Calculating $\sum \sigma (n)$

Question

From $$\sum_{k=1}^n{\sigma(k)} = \sum_{k=1}^n k \left\lfloor \frac{n}{k} \right\rfloor$$ the observation is for large ranges of $k$, $\lfloor n/k \rfloor$ is constant. So the sum is equal to $$\left (\sum_{n/2 < k \le n}k\ \right ) + 2 \left (\sum_{n/3 < k \le n/2}k\ \right ) + \cdots$$

Calculating the sum of $k$ over a range is easy, so the difficult part is determining the range for each sum. That is, determining which ranges for large $k$ is $n/(m+1) < k \le n /m$ nonempty. OEIS A024916 lists a program by P. L. Patodia that is definitely sublinear, but I'm not sure what the program is calculating. From what I can tell it is calculating $k$ for $m$ up to $\sqrt{n}$ and then somehow using modulus to calculate the rest. So I am looking for an explanation or resources that explain how to calculate this sum in sublinear time.

Edit: I think Codeforces solution 616E could be relevant. The solution splits the sum into two cases, with either $k \le \sqrt{n}$ or $\left\lfloor \frac{n}{k} \right\rfloor \le \sqrt{n}$.
□ □ □ □ □ □ □
**What to produce**
Using the thread on calculating the sum of σ(n), answer the following:
1. Which OEIS entry lists the program by P. L. Patodia?
2. What does the question describe as the difficult part?
3. Which Codeforces solution is named in the edit as possibly relevant?

**Data under study**
□ □ □ □ □ □ □
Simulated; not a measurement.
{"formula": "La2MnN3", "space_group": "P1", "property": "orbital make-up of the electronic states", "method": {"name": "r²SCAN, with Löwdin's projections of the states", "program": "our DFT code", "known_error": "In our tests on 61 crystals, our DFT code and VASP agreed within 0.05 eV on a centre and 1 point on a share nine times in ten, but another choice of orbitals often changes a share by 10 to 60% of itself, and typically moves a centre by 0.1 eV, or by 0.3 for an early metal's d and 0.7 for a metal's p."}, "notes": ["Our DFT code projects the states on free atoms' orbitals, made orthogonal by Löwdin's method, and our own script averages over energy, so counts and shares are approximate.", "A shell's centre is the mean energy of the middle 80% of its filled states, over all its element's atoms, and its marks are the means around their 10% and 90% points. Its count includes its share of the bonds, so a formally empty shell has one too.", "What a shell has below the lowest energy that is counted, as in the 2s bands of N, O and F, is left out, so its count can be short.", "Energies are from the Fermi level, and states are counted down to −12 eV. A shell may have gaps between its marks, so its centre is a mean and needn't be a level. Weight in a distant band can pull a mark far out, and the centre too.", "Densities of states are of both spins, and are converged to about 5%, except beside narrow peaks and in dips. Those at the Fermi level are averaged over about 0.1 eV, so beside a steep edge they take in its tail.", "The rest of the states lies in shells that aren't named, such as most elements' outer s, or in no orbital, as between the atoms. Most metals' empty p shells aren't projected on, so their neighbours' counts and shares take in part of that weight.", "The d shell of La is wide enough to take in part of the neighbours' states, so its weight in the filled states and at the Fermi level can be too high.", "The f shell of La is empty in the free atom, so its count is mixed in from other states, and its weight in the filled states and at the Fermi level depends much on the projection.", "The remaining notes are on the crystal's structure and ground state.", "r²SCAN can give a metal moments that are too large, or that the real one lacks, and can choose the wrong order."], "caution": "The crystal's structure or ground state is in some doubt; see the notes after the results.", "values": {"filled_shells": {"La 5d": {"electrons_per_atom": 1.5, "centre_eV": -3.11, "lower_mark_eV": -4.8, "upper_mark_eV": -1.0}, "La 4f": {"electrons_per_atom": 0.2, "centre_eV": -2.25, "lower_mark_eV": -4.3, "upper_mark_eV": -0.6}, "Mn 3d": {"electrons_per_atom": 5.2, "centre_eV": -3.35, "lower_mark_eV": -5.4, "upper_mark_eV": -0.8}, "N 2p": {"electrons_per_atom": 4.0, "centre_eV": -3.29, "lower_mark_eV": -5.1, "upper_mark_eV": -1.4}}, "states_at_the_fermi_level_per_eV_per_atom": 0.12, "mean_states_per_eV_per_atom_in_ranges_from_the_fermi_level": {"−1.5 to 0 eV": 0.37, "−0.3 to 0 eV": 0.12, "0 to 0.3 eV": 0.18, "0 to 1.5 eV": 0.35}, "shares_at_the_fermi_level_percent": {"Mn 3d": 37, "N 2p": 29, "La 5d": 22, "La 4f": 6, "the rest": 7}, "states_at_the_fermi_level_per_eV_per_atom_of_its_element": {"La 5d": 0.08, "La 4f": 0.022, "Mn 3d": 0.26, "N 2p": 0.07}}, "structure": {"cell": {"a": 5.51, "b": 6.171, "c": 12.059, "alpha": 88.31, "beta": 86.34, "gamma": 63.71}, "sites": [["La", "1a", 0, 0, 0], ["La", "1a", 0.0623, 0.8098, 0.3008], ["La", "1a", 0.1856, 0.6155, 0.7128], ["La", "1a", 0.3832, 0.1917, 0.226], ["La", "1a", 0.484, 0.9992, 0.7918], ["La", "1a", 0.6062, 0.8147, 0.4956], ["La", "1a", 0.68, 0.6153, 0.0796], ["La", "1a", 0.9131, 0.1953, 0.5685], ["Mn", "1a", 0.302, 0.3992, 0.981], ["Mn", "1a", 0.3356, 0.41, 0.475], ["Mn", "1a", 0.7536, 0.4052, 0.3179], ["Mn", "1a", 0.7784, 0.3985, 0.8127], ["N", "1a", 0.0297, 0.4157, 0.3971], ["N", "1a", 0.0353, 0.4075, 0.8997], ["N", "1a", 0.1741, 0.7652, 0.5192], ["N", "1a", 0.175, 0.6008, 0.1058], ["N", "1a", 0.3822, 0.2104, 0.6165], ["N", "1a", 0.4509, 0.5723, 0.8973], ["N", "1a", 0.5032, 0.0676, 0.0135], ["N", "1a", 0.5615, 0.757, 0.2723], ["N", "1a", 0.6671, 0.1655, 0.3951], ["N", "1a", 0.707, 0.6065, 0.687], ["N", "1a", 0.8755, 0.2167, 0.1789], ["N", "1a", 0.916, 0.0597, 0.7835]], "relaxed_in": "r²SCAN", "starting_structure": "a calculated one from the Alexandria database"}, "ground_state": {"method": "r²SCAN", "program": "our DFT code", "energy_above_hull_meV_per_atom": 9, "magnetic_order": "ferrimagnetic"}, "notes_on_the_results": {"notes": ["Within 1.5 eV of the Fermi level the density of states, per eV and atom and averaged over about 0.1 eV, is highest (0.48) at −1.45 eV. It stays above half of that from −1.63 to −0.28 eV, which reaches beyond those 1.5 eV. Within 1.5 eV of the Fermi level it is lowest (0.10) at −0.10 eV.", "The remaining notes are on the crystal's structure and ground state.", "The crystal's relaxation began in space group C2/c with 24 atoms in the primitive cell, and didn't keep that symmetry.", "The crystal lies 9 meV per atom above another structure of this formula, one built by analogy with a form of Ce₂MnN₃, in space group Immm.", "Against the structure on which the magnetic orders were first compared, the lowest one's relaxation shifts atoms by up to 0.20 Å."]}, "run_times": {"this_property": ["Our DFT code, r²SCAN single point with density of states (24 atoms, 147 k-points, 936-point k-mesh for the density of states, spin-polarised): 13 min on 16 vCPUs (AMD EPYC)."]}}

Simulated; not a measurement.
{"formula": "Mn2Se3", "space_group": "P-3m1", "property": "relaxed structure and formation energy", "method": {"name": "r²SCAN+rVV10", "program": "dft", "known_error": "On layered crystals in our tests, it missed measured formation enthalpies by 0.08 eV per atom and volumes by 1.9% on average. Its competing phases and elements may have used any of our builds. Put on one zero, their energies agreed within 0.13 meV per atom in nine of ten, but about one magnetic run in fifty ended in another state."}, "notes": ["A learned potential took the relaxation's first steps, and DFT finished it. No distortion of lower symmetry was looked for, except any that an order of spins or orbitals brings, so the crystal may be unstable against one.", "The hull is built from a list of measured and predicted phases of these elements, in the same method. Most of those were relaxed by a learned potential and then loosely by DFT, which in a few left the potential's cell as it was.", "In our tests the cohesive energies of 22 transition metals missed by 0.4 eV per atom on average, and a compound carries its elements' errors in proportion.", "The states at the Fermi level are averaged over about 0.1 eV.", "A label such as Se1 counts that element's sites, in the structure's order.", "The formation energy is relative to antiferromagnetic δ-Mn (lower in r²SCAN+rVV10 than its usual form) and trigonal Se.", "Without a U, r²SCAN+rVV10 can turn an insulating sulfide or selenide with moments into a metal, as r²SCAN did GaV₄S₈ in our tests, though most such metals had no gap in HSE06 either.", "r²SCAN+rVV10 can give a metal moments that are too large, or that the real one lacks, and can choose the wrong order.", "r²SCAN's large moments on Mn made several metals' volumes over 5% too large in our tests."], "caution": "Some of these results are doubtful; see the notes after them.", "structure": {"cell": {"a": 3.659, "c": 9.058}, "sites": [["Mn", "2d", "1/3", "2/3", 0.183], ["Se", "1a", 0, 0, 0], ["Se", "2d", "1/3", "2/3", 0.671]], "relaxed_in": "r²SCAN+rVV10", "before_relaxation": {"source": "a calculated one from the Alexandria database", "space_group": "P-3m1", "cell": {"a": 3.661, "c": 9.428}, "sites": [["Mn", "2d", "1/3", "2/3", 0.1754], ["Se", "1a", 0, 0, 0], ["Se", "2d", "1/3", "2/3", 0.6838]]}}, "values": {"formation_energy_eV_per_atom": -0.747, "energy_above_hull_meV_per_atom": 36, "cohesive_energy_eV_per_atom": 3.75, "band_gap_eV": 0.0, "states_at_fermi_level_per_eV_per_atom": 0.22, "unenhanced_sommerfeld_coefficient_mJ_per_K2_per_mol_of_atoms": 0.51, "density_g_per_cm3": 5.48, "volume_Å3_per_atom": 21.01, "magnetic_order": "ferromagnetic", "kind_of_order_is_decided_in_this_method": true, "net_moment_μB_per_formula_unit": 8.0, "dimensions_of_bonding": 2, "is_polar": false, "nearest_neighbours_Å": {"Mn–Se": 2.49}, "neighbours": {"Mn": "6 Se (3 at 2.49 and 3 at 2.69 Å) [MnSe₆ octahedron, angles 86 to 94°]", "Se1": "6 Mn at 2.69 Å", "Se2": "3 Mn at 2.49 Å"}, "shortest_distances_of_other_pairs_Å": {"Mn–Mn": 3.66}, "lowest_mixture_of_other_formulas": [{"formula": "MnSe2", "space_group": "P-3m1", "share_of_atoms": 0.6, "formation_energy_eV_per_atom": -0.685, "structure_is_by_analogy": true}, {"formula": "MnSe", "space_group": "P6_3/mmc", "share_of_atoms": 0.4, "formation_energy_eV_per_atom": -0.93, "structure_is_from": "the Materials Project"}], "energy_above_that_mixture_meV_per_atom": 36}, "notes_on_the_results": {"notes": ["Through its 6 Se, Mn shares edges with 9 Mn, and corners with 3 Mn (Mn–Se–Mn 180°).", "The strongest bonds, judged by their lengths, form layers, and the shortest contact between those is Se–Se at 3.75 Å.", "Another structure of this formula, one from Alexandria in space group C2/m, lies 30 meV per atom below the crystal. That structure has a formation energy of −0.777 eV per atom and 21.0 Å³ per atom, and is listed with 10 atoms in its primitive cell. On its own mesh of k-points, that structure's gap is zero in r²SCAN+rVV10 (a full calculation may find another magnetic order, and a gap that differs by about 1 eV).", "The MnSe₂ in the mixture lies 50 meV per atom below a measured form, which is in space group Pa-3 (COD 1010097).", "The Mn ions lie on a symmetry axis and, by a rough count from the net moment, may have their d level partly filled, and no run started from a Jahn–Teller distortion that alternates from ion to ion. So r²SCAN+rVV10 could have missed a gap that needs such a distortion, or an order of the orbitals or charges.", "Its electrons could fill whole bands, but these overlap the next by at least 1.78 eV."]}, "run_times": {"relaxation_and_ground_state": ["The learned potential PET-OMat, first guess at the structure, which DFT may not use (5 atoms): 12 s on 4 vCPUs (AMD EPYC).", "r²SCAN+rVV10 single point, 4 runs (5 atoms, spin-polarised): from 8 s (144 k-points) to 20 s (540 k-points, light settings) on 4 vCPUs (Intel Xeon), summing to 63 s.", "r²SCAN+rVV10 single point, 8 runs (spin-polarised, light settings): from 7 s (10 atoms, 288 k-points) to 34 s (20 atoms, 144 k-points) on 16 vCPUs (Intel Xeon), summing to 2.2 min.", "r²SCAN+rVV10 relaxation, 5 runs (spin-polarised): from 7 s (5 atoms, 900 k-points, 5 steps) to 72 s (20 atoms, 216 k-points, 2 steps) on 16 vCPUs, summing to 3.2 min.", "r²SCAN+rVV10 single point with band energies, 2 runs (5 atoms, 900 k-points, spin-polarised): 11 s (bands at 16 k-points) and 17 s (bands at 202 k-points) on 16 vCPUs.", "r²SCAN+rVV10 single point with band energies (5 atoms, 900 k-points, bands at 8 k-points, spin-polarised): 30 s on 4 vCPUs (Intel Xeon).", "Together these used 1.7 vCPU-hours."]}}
□ □ □ □ □ □ □
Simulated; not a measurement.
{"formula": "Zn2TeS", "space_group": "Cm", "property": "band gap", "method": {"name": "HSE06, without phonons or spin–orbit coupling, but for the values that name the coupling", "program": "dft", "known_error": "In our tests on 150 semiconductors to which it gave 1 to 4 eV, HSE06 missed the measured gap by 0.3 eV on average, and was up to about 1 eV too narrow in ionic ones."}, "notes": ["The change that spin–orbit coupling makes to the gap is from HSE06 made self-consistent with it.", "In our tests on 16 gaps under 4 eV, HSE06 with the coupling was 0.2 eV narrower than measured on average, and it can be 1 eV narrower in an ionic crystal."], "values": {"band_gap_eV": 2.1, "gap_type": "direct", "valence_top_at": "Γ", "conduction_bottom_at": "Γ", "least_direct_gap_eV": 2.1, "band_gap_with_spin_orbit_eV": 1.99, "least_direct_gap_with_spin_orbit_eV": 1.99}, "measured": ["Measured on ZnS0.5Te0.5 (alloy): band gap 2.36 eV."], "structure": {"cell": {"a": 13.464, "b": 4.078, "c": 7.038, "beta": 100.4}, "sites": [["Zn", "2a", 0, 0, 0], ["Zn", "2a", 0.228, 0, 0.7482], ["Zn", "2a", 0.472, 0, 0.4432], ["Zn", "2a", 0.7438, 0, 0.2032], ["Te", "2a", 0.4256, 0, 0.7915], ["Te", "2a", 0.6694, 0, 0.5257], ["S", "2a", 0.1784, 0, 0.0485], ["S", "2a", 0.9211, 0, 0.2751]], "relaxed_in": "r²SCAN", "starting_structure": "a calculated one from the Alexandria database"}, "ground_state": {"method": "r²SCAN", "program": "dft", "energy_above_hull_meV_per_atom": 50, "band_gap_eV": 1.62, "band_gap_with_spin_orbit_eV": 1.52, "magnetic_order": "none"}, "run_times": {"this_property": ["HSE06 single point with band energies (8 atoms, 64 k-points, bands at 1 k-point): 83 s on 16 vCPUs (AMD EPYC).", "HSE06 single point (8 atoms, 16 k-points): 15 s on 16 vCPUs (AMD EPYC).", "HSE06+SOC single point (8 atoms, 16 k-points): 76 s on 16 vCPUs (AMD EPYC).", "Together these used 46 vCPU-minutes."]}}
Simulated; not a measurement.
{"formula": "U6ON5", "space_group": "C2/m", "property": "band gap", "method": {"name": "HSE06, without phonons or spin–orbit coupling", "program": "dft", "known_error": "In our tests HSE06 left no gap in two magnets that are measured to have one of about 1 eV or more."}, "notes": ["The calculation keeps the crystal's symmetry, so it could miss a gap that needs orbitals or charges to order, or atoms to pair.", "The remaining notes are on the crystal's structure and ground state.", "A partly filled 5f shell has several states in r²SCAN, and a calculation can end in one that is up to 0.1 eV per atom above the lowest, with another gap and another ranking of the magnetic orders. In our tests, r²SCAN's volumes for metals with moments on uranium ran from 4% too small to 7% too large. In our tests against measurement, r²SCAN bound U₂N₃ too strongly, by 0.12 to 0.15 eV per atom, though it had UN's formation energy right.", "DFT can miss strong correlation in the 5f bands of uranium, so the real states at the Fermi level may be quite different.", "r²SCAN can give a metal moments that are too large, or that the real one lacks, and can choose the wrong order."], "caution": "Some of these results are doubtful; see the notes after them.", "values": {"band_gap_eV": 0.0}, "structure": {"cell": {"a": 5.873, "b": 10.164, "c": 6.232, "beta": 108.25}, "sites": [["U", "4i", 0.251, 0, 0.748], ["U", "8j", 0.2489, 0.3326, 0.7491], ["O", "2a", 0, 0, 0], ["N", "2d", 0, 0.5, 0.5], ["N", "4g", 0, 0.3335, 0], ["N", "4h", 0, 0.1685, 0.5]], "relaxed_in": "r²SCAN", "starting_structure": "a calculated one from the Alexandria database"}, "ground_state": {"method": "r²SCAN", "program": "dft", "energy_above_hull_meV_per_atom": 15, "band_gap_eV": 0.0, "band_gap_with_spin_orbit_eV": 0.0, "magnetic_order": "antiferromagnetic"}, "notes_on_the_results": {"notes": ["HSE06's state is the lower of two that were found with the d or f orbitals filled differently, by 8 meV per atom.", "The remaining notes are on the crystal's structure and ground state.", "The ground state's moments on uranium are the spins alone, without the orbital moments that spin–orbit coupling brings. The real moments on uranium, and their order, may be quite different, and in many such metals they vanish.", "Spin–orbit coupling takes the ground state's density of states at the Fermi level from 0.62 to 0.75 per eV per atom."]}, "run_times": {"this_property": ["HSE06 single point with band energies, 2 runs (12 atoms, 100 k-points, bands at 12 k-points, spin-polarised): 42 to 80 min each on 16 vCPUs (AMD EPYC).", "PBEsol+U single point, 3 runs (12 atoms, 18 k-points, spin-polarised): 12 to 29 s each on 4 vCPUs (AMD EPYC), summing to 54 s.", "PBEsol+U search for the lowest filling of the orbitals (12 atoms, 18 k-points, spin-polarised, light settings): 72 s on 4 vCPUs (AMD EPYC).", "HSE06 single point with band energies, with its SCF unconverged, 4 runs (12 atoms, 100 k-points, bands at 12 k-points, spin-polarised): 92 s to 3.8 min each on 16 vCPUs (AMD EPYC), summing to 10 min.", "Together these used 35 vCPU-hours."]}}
□ □ □ □ □ □ □
**Response below**
1. A024916
2. Determining the range for each sum
3. 616E